We then inserted the vacuum hose into the outlet (blower) port, inserted the other end into the hovercraft base, and put a chair in the middle:
The vacuum is an old Bissell model 6020-1 wet/dry vacuum, which has a 6 amp motor. It worked well, and was capable of lifting at least three students. (The limitation seemed to be how many of them could fit on the plywood.)
A rough calculation of the hydraulics (based on the vacuum cleaner being able to lift water to a height of at least 1.5 m) suggests that if there were no losses, it could theoretically lift about two tons. We were able to make it hover with a couple of different groups of three students, though we had a little trouble keeping the weight balanced so the skirt remained full of air. This suggests that a weight of about 500 pounds seemed to be approaching the useful limit.
Lessons Learned
If you want to build one of these yourself, here’s what we learned by doing it:
- If the hovercraft fails to hover, it’s almost certainly because air is leaking out of the skirt. This can be because:
- The plastic isn’t tight enough. It needs to be stretched fairly tight.
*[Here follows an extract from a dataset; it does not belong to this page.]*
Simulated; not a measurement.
{"formula": "La2Ti2O7", "space_group": "Cmc2_1", "property": "Seebeck coefficient against doping and temperature", "of": {"carriers": "electrons"}, "method": {"name": "Boltzmann equation at a constant relaxation time, on r²SCAN's bands with spin–orbit coupling", "program": "The DFT code and BoltzTraP2 26.3.1"}, "notes": ["BoltzTraP2 interpolated the bands from 110 k-points that symmetry leaves distinct, and misses further points near the edges by about 1 meV.", "Each mass is that of one parabolic band with as many electrons and the same conductivity or Seebeck coefficient.", "While one sign of carrier conducts, the coefficient depends on how the relaxation time changes with energy, and not on its length. The second set of values has scattering in proportion to the density of states, which in doped crystals missed measurements by more, nearly always falling short, and sometimes had the wrong sign.", "Doping only moves the Fermi level in the static crystal's bands, which is crude at 10²¹ per cm³. Phonon drag and polarons are left out, and whether the crystal can be so doped or so heated isn't calculated.", "The remaining notes are on the crystal's structure and ground state.", "A real form can lie above another if it is made at high pressure or temperature. DFT can also misrank two forms, as r²SCAN puts rutile above anatase, and hcp Co above bcc.", "In a wide-gap oxide of Ti, V, Nb, Ta, Mo or W, the gap in r²SCAN is typically 0 to 15% below the measured edge of absorption, by our tests."], "caution": "Some of these results are doubtful; see the notes after them.", "structure": {"cell": {"a": 3.908, "b": 25.593, "c": 5.582}, "sites": [["La", "4a", 0, 0.0525, 0], ["La", "4a", 0, 0.2022, 0.417], ["Ti", "4a", 0, 0.337, 0.4581], ["Ti", "4a", 0, 0.4392, 0.9973], ["O", "4a", 0, 0.0497, 0.5272], ["O", "4a", 0, 0.1535, 1], ["O", "4a", 0, 0.2805, 0.6734], ["O", "4a", 0, 0.2976, 0.1935], ["O", "4a", 0, 0.383, 0.8091], ["O", "4a", 0, 0.4077, 0.3168], ["O", "4a", 0, 0.4889, 0.7371]], "relaxed_in": "r²SCAN", "starting_structure": "a calculated one from the Materials Project"}, "values": {"net_doping_per_cm3": [1e+18, 1e+19, 1e+20, 1e+21], "seebeck_coefficient_microvolt_per_K": {"300 K": [-588, -391, -203, -85], "600 K": [-696, -498, -304, -135], "900 K": [-749, -551, -354, -167]}, "seebeck_coefficient_with_scattering_by_density_of_states_microvolt_per_K": {"300 K": [-531, -334, -151, -24], "600 K": [-631, -433, -241, -101], "900 K": [-702, -504, -310, -148]}, "seebeck_coefficient_by_axis_microvolt_per_K": {"a": {"300 K": [-600, -402, -214, -95], "600 K": [-710, -512, -318, -146], "900 K": [-760, -562, -365, -175]}, "b": {"300 K": [-511, -312, -120, -28], "600 K": [-599, -401, -207, -39], "900 K": [-656, -458, -262, -87]}, "c": {"300 K": [-573, -375, -182, -25], "600 K": [-641, -443, -245, -54], "900 K": [-676, -478, -280, -81]}}, "conductivity_over_relaxation_time_1e18_per_ohm_m_s": {"300 K": [0.014, 0.14, 1.4, 11], "600 K": [0.012, 0.12, 1.1, 9.9], "900 K": [0.01, 0.1, 1.0, 9.2]}, "conductivity_over_relaxation_time_by_axis_1e18_per_ohm_m_s": {"a": {"300 K": [0.031, 0.31, 3.1, 27], "600 K": [0.029, 0.29, 2.8, 26], "900 K": [0.027, 0.27, 2.6, 25]}, "b": {"300 K": [0.0028, 0.027, 0.2, 0.56], "600 K": [0.0011, 0.011, 0.097, 0.4], "900 K": [0.00063, 0.0062, 0.057, 0.32]}, "c": {"300 K": [0.0086, 0.085, 0.8, 3.9], "600 K": [0.0054, 0.053, 0.5, 2.8], "900 K": [0.0035, 0.034, 0.33, 2.1]}}, "fermi_level_above_the_conduction_band_bottom_eV": {"300 K": [-0.11, -0.05, 0.02, 0.14], "600 K": [-0.29, -0.17, -0.05, 0.11], "900 K": [-0.49, -0.31, -0.13, 0.08]}, "conductivity_mass_in_electron_masses": {"300 K": [2.0, 2.0, 2.1, 2.6], "600 K": [2.4, 2.4, 2.5, 2.9], "900 K": [2.8, 2.8, 2.8, 3.1]}, "seebeck_mass_in_electron_masses": {"300 K": [2.1, 2.1, 2.1, 3.0], "600 K": [2.4, 2.4, 2.4, 2.6], "900 K": [2.4, 2.4, 2.4, 2.4]}, "highest_power_factor_over_relaxation_time_1e10_W_per_m_K2_s": {"300 K": 7.7, "600 K": 18, "900 K": 26}, "doping_at_that_power_factor_per_cm3": {"300 K": 1e+21, "600 K": 8e+20, "900 K": 1e+21}, "seebeck_coefficient_at_that_power_factor_microvolt_per_K": {"300 K": -85, "600 K": -148, "900 K": -170}, "with_a_coefficient_of_at_least_100_microvolt_per_K": {"highest_power_factor_over_relaxation_time_1e10_W_per_m_K2_s": {"300 K": 7.1}, "doping_at_that_power_factor_per_cm3": {"300 K": 6e+20}, "seebeck_coefficient_at_that_power_factor_microvolt_per_K": {"300 K": -100}}, "gap_of_these_bands_eV": 3.28}, "ground_state": {"method": "r²SCAN", "program": "dft", "energy_above_hull_meV_per_atom": 7, "magnetic_order": "none"}, "notes_on_the_results": {"notes": ["The bands have a gap of 3.28 eV, against a gap of 3.29 eV without spin–orbit coupling. r²SCAN puts empty f bands too low and filled ones too high, so these results would be unreliable if the narrow f bands of La lay near a band edge, which this calculation doesn't tell.", "Within 0.3 eV of their bottom, the conduction bands have minima at Γ (one valley) and at the zone-boundary point k = (0, 1, 0) (one valley, 0.12 eV higher). Here k is in the reciprocal axes of the conventional cell. Valleys with a barrier of under 15 meV between them count as one.", "The values without an axis are for grains of all orientations side by side. It can conduct under 5% as well along b as it does at best, so the coefficient there is of little use.", "The highest power factor is sought among the dopings of 10¹⁷ to 10²¹ per cm³ that give the coefficient the carriers' own sign, and leave the Fermi level within 0.5 eV of the gap. At 300 K it is still rising at one of those limits. At 300 K its coefficient is under 100 μV/K in size, so the carriers' own conduction of heat would leave a poor thermoelectric.", "The remaining notes are on the crystal's structure and ground state.", "The crystal lies 7 meV per atom above another structure of this formula, a measured one (COD 1001022) in space group P2_1."], "on_the_method": {"known_error": "In our only tests with gaps over 1 eV in r²SCAN, on three oxides and TiCoSb, whose gaps reach 2.2 eV, it fell short of all 14 measured coefficients, typically by a third."}}, "run_times": {"this_property": ["r²SCAN+SOC single point with band energies, 2 runs (22 atoms, 40 k-points): 55 s (bands at 43 k-points) and 75 s (bands at 107 k-points) on 16 vCPUs (AMD EPYC).", "BoltzTraP2, band interpolation and Boltzmann transport (22 atoms, 46 bands, 110 irreducible k-points): 9 s on 4 vCPUs (AMD EPYC).", "BoltzTraP2, band interpolation and search for valleys (22 atoms, 46 bands, 110 irreducible k-points): 4 s on 4 vCPUs (AMD EPYC).", "Together these used 36 vCPU-minutes."]}}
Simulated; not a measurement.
{"formula": "CsVMo2O8", "space_group": "P-3m1", "property": "effective masses", "method": {"name": "r²SCAN+U without spin–orbit coupling or phonons, as the bare bands' conductivity masses, averaged over each edge's carriers at 300 K", "program": "The DFT code and BoltzTraP2 26.3.1"}, "notes": ["A carrier's mass is the harmonic mean over directions.", "The distance to the next band is the least at one k-point, among the states within 0.1 eV of the edge.", "The masses are averaged over magnetic domains.", "The moments are held in their order, which a real crystal may have lost at 300 K. Another order, even of nearly the same energy, can halve or double a heavy mass.", "Values are capped at 50 mₑ. A heavier mass is only rough, and the interpolation's noise can make it far too light.", "These masses can depend strongly on the U, and with the same U two codes differed by a quarter in one of our tests. Real carriers in such a crystal may hop as small polarons, which are left out.", "The remaining notes are on the crystal's structure and ground state.", "In our tests on oxides, the gap in r²SCAN with a U missed measured ones by 0.5 eV on average, and was about as often too wide as too narrow.", "r²SCAN+U can choose the wrong magnetic order, or give one to a crystal that really has none."], "caution": "Some of these results are doubtful; see the notes after them.", "structure": {"cell": {"a": 5.716, "c": 8.041}, "sites": [["Cs", "1a", 0, 0, 0], ["V", "1b", 0, 0, 0.5], ["Mo", "2d", "1/3", "2/3", 0.2863], ["O", "2d", "1/3", "2/3", 0.072], ["O", "6i", 0.1625, 0.8375, 0.3554]], "relaxed_in": "r²SCAN+U (U = 1 eV on V and 2.7 eV on Mo)", "starting_structure": "a measured one from the Crystallography Open Database"}, "values": {"electron_mass_mₑ": 15, "electron_masses_by_direction_mₑ": {"in the ab plane": 10, "along c": "over 50"}, "electron_density_of_states_mass_mₑ": 12, "effective_density_of_conduction_states_at_300_K_per_cm3": 1.1e+21, "distance_to_the_next_conduction_band_of_its_spin_eV": 0.75, "hole_mass_mₑ": 5.9, "hole_masses_by_direction_mₑ": {"in the ab plane": 3.9, "along c": "over 50"}, "hole_density_of_states_mass_mₑ": 10, "effective_density_of_valence_states_at_300_K_per_cm3": 8e+20, "distance_to_the_next_valence_band_of_its_spin_eV": 0.07}, "ground_state": {"method": "r²SCAN+U", "program": "dft", "energy_above_hull_meV_per_atom": 0, "magnetic_order": "antiferromagnetic"}, "notes_on_the_results": {"notes": ["Electrons: 10.1 mₑ in the ab plane and 120 along c, with a harmonic mean of 14.5. Their density-of-states mass, with all bands and valleys, is 12.3 mₑ. At the edge's own wavevector, the next band of its spin lies 0.82 eV higher. Among the states within 0.1 eV of the edge, that vertical distance falls to about 0.75 eV.", "Holes: 3.93 mₑ in the ab plane and over 3400 along c, with a harmonic mean of 5.89. Their density-of-states mass, with all bands and valleys, is 10.0 mₑ. At the edge's own wavevector, the next band of its spin lies 0.19 eV lower. Among the states within 0.1 eV of the edge, that vertical distance falls to about 0.07 eV.", "The gap of these bands, 1.36 eV, is well under HSE06's, 2.74, but HSE06 can overstate the gaps of such compounds, so either may be the nearer.", "The magnetic cell is twice as large as the crystal's primitive cell. That folds the bands, so the next band can be the same one, brought from another wavevector."], "on_the_method": {"known_error": "We have no test on magnets or on bands as narrow as its electrons' and holes', whose masses depend strongly on the functional and the U, and whose real carriers often hop as small polarons."}}, "run_times": {"this_property": ["r²SCAN+U single point with band energies, 5 runs (24 atoms, 96 k-points, spin-polarised): from 17 s (bands at 2 k-points) to 80 s (bands at 320 k-points) on 16 vCPUs (AMD EPYC), summing to 4.3 min.", "BoltzTraP2, band interpolation and Boltzmann transport (24 atoms, 6 bands, 275 irreducible k-points): 3 s on 4 vCPUs (Intel Xeon).", "Together these used 69 vCPU-minutes."]}}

This was easy to do by setting the plywood on top of the plastic (after attaching the plastic disc and cutting the holes) and then wrapping the plastic around the edge of the plywood and stapling it down.
- The plastic ripped. This is most likely to happen at the edge, and it happened to ours before we put the bike tire on to protect it.
- The bike tires are a win. Besides protecting the edge, they are thick enough to maintain a little space between the plywood and the floor. This gives the skirt room to keep inflated all the way around, which keeps the hovercraft hovering. Conveniently, two scrap 27″ bike tires are exactly big enough to go around a 4′ diameter circle. A local bike shop had plenty of damaged & unusable bike tires that they were happy to give me.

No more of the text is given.